**WHAT IS BEING ASKED**
List every distinct term containing an underscore in the message about the PPERM vector permutation patch, giving each one once.

**EXCERPT**
[PATCH] i386: Add PPERM two-operand 64bit vector permutation [PR89021]

Uros Bizjak ubizjak@gmail.com
Wed Jun 23 14:17:35 GMT 2021


Add emulation of V8QI PPERM permutations for TARGET_XOP target.  Similar
to PSHUFB, the permutation is performed with V16QI PPERM instruction,
where selector is defined in V16QI mode with inactive elements set to 0x80.
Specific to two operand permutations is the remapping of elements from
the second operand (e.g. e[8] -> e[16]), as we have to account for the
inactive elements from the first operand.

2021-06-23  Uroš Bizjak  <ubizjak@gmail.com>

gcc/
    PR target/89021
    * config/i386/i386-expand.c (expand_vec_perm_pshufb):
    Handle 64bit modes for TARGET_XOP.  Use indirect gen_* functions.

**SUPPLIED DATA**

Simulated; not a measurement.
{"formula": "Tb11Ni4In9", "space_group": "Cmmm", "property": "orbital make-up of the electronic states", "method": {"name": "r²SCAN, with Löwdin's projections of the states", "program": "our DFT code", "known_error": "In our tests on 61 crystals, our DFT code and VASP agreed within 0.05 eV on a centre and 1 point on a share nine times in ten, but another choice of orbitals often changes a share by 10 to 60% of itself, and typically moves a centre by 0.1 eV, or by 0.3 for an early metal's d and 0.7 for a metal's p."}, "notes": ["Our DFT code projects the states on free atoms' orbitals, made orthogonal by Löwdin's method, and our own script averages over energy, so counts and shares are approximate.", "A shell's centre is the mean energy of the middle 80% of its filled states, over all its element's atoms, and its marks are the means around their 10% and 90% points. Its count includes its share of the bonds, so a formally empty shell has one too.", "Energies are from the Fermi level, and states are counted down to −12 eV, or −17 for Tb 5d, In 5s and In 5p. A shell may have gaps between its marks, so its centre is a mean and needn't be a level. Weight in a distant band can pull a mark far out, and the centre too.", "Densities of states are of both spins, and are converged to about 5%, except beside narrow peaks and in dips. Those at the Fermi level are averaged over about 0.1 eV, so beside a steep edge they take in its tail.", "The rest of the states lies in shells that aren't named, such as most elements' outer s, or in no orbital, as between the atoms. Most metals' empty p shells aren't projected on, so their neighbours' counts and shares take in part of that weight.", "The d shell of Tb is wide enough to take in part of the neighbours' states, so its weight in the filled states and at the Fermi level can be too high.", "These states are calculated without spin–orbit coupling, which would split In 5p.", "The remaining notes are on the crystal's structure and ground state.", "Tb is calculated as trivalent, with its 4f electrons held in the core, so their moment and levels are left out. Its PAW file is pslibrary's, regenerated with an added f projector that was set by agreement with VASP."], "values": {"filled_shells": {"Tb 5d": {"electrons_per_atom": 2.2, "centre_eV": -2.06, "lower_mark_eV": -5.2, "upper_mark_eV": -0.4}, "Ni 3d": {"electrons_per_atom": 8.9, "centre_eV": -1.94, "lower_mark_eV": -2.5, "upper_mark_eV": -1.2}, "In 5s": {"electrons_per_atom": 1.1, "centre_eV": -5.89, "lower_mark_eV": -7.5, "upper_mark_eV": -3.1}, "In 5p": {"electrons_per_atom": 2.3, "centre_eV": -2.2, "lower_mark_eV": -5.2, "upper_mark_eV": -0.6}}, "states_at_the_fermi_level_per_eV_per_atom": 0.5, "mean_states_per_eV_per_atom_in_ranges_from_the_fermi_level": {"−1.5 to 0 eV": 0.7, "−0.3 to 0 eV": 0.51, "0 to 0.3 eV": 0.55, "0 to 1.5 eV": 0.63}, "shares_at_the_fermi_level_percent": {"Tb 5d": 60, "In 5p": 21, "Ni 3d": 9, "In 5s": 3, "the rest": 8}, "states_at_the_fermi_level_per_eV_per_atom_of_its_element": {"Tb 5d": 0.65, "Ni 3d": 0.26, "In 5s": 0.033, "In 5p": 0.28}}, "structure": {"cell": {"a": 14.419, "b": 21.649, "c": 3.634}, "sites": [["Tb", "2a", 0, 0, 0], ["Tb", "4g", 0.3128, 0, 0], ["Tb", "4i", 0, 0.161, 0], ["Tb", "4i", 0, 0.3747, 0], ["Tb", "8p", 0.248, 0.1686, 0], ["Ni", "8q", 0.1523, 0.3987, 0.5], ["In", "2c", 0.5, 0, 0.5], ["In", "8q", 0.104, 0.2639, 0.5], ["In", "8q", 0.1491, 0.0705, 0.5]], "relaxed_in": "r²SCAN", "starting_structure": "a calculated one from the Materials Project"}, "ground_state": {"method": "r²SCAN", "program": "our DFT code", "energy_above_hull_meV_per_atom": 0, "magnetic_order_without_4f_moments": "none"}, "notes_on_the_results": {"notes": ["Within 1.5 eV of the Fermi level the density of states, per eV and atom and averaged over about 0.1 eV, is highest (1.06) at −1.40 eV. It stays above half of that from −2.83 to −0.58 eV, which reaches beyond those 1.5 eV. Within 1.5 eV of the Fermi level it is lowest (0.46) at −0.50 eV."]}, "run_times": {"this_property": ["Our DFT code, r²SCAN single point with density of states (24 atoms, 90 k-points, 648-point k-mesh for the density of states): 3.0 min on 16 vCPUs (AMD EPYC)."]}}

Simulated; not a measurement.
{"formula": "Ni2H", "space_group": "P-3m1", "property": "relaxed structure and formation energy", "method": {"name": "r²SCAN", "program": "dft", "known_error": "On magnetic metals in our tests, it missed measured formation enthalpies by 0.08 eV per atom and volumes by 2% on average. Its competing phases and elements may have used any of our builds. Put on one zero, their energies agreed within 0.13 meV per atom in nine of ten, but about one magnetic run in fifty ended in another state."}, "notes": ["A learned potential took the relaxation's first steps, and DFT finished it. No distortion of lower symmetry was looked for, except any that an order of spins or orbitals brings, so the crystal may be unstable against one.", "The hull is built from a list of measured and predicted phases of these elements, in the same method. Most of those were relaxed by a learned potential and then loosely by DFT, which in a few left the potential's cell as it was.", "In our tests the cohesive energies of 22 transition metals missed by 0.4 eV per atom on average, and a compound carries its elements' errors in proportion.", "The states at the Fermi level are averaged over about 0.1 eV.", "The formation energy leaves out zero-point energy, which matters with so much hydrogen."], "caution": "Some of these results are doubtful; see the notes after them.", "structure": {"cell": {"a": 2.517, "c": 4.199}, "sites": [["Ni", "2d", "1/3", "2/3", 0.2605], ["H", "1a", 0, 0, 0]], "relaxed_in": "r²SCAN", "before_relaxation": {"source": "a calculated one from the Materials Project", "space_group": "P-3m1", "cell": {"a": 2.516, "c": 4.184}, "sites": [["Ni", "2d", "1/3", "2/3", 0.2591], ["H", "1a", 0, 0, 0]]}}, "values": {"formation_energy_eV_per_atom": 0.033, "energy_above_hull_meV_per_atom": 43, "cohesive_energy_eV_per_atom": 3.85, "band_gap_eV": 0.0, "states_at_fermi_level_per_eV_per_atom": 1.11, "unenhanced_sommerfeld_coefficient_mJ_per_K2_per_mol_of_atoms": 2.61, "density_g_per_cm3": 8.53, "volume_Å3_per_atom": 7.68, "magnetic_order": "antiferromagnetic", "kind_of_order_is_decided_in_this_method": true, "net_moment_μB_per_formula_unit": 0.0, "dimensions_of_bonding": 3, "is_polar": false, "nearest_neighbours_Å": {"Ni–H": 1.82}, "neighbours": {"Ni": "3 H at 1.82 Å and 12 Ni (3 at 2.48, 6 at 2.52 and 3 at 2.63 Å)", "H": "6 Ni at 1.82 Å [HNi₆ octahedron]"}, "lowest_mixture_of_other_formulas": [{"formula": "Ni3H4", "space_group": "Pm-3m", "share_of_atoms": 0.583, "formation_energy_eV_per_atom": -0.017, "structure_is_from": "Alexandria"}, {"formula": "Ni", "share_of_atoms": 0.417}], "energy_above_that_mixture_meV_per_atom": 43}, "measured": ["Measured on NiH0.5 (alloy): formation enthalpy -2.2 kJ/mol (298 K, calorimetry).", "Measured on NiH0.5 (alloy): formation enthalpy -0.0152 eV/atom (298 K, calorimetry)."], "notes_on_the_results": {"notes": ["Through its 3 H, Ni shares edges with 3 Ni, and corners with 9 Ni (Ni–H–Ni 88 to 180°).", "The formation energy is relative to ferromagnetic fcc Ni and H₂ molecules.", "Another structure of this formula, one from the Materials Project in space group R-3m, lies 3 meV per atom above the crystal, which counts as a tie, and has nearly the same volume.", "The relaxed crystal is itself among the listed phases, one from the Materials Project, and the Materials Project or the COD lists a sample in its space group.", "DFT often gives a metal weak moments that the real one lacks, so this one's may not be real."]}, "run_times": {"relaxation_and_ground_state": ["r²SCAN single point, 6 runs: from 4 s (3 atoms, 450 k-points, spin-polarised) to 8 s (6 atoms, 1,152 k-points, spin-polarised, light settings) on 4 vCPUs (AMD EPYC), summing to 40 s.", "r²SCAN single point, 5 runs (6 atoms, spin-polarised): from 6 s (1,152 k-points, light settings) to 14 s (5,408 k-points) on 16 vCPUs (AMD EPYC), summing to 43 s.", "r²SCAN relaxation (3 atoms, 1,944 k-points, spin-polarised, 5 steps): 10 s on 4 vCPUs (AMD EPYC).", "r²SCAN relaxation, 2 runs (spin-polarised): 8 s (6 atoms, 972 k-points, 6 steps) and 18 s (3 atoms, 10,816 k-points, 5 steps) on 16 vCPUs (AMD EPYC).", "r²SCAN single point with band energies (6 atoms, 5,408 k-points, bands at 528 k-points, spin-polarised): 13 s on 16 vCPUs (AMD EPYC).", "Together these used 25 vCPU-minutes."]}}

**RESPONSE TO THIS EXERCISE**
- TARGET_XOP
- expand_vec_perm_pshufb
- gen_*